If $a,b,c>0: a+b+c=3$ then$$\sqrt[3]{\frac{\dfrac{1}{a}+\dfrac{1}{b}+\dfrac{1}{c}}{3}}\ge \frac{\sqrt[3]{abc}+2}{\sqrt[3]{ab}+\sqrt[3]{bc}+\sqrt[3]{ac}}.$$
I can prove the following inequality$$\sqrt[3]{\frac{\dfrac{1}{a}+\dfrac{1}{b}+\dfrac{1}{c}}{3}}\ge \frac{3\sqrt[3]{abc}}{\sqrt[3]{ab}+\sqrt[3]{bc}+\sqrt[3]{ac}}.$$It is weaker than the starting one because $\sqrt[3]{abc}+2\ge 3\sqrt[3]{abc}\iff 1\ge \sqrt[3]{abc}.$
We may use Cauchy-Schwarz $$\frac{1}{a}+\frac{1}{b}+\frac{1}{c}\ge \frac{9}{a+b+c}=3$$and by AM-GM $$\sqrt[3]{ab}+\sqrt[3]{bc}+\sqrt[3]{ac}\ge 3\sqrt[9]{a^2b^2c^2}\ge 3\sqrt[3]{abc}.$$
But I can not use same idea for the starting inequality.
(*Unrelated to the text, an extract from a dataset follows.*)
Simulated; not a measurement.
{"fragment": "chd", "formula": "C6H8", "abbreviations": {"chd": "1,3-cyclohexadiene, C6H8"}, "face": "Al₃Ti(110)", "about": "Part of a network of reactions for the thermal atomic layer deposition of Al3Ti on itself. The slab was cut from the crystal at rev-vdW-DF2's lattice (a = 3.833, c = 8.610 Å), and is 8.1 Å thick, with its lowest 57% of atoms held and Al outermost. In rev-vdW-DF2 it had the lowest surface energy of 23 endings of 9 low-index faces that aren't polar, each in its smallest cell, at chemical potentials midway between those of the film's equilibria with its two neighbouring solids. In rev-vdW-DF2's tests of this slab with Cl, CO and an adatom, a finer k-mesh than the energies' moved an energy of adsorption by up to 0.03 eV (1.9%), a wider cell (where the site was the same) by 0.007 eV (0.5%), and more held layers by 0.07 eV (4.5%), where the percentages are of those energies' mean size.", "method": "Plane-wave PAW DFT. rev-vdW-DF2 made the structures and vibrations, from starts that learned potentials proposed, and r²SCAN+rVV10, optB88-vdW and RPBE are single points on those structures. optB88-vdW is close kin to rev-vdW-DF2, so their agreement shows little, and RPBE has no dispersion, so it binds large fragments too weakly. A star marks what is adsorbed. Each fragment is alone in its cell on a clean face, where a film that grows is crowded and rough. Energies are electronic, with no zero-point energy unless they say so. The slab is Al66Ti18, with its lowest 48 atoms held, in a cell of 1.40 nm² by 25 Å, with a dipole correction. Its k-mesh is 2×2 shifted for structures and 3×3 shifted for energies, which are extrapolated from a Gaussian smearing of 0.2 eV. Each energy had a search for lower electronic states. rev-vdW-DF2's also tested for a magnet, and the other methods have spin only where it found one. Free molecules and solids were relaxed in rev-vdW-DF2 too, in cells and meshes of their own, and each method has one cutoff for them and the slab. Atoms count as bonded within 1.22 times the sum of their covalent radii plus 0.1 Å, and hollows of different stacking aren't told apart.", "search": "The learned potential PET-MAD relaxed 112 starts, which were made by docking it at random sites. It then tried 96 changes to the lowest. Another learned potential relaxed 144 more starts. DFT relaxed 5 of the proposed structures.", "known_errors": ["Against 9 binding energies of H, O and small molecules on Ru, Rh and Ir, derived from measurements, the mean absolute error was 0.33 eV (29% of the mean size) in rev-vdW-DF2, 0.49 (43%) in r²SCAN+rVV10, 0.33 (29%) in optB88-vdW and 0.29 (25%) in RPBE. In rev-vdW-DF2, all of them were too strong. RPBE's error is mostly that of NH₃ and two alkanes, which it binds too weakly or not at all. In rev-vdW-DF2, 7 differences between them of over 0.2 eV (0.61 on average) were 25% off, and 100% had the right sign. So rev-vdW-DF2 missed our pass mark (0.2 eV and 25%, with differences under 50% off and 85% right in sign). Trends between faces are barely tested. No measured case had a halogen, a precursor or a large ligand, or was on Mo or a compound.", "A random 75 early fragments were searched again, about three times as hard and from another seed. In rev-vdW-DF2 that found a state over 0.1 eV lower (3% of a mean formation energy) in 6 of them, by at most 0.8 eV. The larger ones among them had had about 50 to 65 starts on PET-MAD, where later ones have 112."], "first_starts_that_became_something_else_on_PET-MAD": {"[CH]1[CH2][CH2][CH]2[CH][CH]12*": 1}, "adsorption_energy_eV": {"reaction": "chd(g) → chd*", "rev-vdW-DF2": -0.79, "r²SCAN+rVV10": -0.78, "optB88-vdW": -0.83, "RPBE": 0.19, "range": "1.02 eV, 158% of their mean size (0.05 eV without RPBE)", "signs": "differ"}, "formation_energy_eV": {"reaction": "6 CH4(g) → chd* + 8 H2(g)", "rev-vdW-DF2": 5.76, "r²SCAN+rVV10": 6.62, "optB88-vdW": 5.67, "RPBE": 7.45, "range": "1.78 eV, 28% of their mean size (0.95 eV without RPBE)", "signs": "agree"}, "desorption": {"about": "Whole, by detailed balance with an ideal gas, assuming that every collision sticks with no barrier, on 15 sites a nm². It may react sooner. The adsorbate's atoms vibrate harmonically on a rigid slab, with imaginary modes and those under 50 cm⁻¹ raised to that, which understates the entropy of what is loosely bound.", "°C": [200, 300, 400], "rev-vdW-DF2_zero_point_change_on_adsorbing_eV": -0.01, "free_energy_of_adsorption_at_10_Pa_eV": {"rev-vdW-DF2": [0.46, 0.72, 0.97], "r²SCAN+rVV10": [0.47, 0.73, 0.98], "optB88-vdW": [0.42, 0.68, 0.93]}, "log10_rate_constant_per_s": {"rev-vdW-DF2": [8.9, 10.2, 11.1], "r²SCAN+rVV10": [9.0, 10.3, 11.2], "optB88-vdW": [8.5, 9.9, 10.8], "range": [0.5, 0.4, 0.4]}, "unbound_at_this_structure_or_too_weakly_bound_for_a_rate_in": ["RPBE"]}, "in_rev-vdW-DF2": {"bonded": "C to 1 Al (×2)", "bonds_to_the_slab_Å": {"C5–Al(s)": [2.18], "C13–Al(s)": [2.18]}, "own_bonds_Å": {"C1–C3": 1.39, "C3–C5": 1.43, "C5–C7": 1.52, "C7–C10": 1.55, "C1–C13": 1.43, "C10–C13": 1.52}, "bader_charge_e": -0.92, "bader_charges_e": {"C1": -0.09, "C3": -0.08, "C5": -0.43, "C7": 0.05, "C10": 0.05, "C13": -0.42}, "work_function_eV": {"clean": 4.3, "with_it": 4.09}, "largest_move_of_a_slab_atom_Å": 0.17, "wavenumbers_cm-1": "59 66 72 119 124 174 273 286 513 514 523 703 780 785 798 864 871 899 961 982 990 1089 1101 1142 1182 1230 1231 1304 1311 1368 1407 1429 1436 1465 2890 2893 2907 2927 2994 2996 3057 3073", "poses_and_their_eV_above_it_on_the_structures_mesh": [["C to 1 Al (×2)", 0.0], ["C to 1 Al (×2)", 0.11], ["C to 1 Al (×2)", 0.15]], "structure_Å": "C1 0.00 0.00 2.54; H2 0.56 0.94 2.60; C3 -1.39 0.02 2.54; H4 -1.92 0.98 2.60; C5 -2.13 -1.18 2.33; H6 -3.21 -1.11 2.55; C7 -1.51 -2.49 2.81; H8 -1.87 -2.66 3.84; H9 -1.91 -3.33 2.22; C10 0.03 -2.52 2.81; H11 0.39 -2.70 3.84; H12 0.40 -3.38 2.21; C13 0.69 -1.23 2.33; H14 1.77 -1.20 2.53; Al(s) -2.12 -0.92 0.17; Al(s) 0.67 -0.93 0.17"}, "run_times": ["a search for a fragment's poses with the learned potential PET-MAD (98 atoms): 589 s on 16 vCPUs (AMD EPYC).", "relaxations with a learned potential, and not DFT (98 atoms): 34 s on one shared H100.", "rev-vdW-DF2 relaxation of a slab, 6 runs (84 to 98 atoms): 22 to 877 s each on 16 vCPUs (AMD EPYC, Intel Xeon).", "rev-vdW-DF2 single point on a slab, with a search for lower electronic states, 3 runs (84 to 98 atoms): 16 to 312 s each on 16 vCPUs (AMD EPYC, Intel Xeon).", "r²SCAN+rVV10 single point on a slab, with a search for lower electronic states, 2 runs (84 to 98 atoms): 87 to 309 s each on 16 vCPUs (AMD EPYC, Intel Xeon).", "optB88-vdW single point on a slab, with a search for lower electronic states, 2 runs (84 to 98 atoms): 23 to 71 s each on 16 vCPUs (AMD EPYC, Intel Xeon).", "RPBE single point on a slab, with a search for lower electronic states, 2 runs (84 to 98 atoms): 21 to 31 s each on 16 vCPUs (AMD EPYC).", "rev-vdW-DF2 force constants of an adsorbate by finite differences in the DFT code, 3 runs (98 atoms): 345 to 959 s each on 16 vCPUs (AMD EPYC, Intel Xeon)."]}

Can you help me? Thank you.
Update.
I also tried AM-GM $$\dfrac{1}{a}+\dfrac{1}{b}+\dfrac{1}{c}\ge \frac{3}{\sqrt[3]{abc}}$$
Thus, we need to prove
$$\frac{1}{\sqrt[9]{abc}}\ge \frac{\sqrt[3]{abc}+2}{\sqrt[3]{ab}+\sqrt[3]{bc}+\sqrt[3]{ac}}.$$
But I don't know how to continue the proof.
Best Answer
We have $$ \begin{aligned} &\sqrt[3]{ab}\sqrt[3]{\frac{\frac{1}{a}+\frac{1}{b}+\frac{1}{c}}{3}}=\sqrt[3]{\frac{a+b+\frac{ab}{c}}{3}}\\ ={}&\frac1{3}\sqrt[3]{(a+b+c)(a+b+c)\Big(a+b+\frac{ab}{c}\Big)}\geqslant\frac1{3}(a+b+\sqrt[3]{abc}). \end{aligned} $$ Hence $$ \begin{aligned} &(\sqrt[3]{ab}+\sqrt[3]{bc}+\sqrt[3]{ac})\sqrt[3]{\frac{\frac{1}{a}+\frac{1}{b}+\frac{1}{c}}{3}}\geqslant\frac23(a+b+c)+\sqrt[3]{abc}\\ \iff{}& \begin{aligned} \sqrt[3]{\frac{\dfrac{1}{a}+\dfrac{1}{b}+\dfrac{1}{c}}{3}}\ge \frac{\sqrt[3]{abc}+2}{\sqrt[3]{ab}+\sqrt[3]{bc}+\sqrt[3]{ac}} \end{aligned}. \end{aligned} $$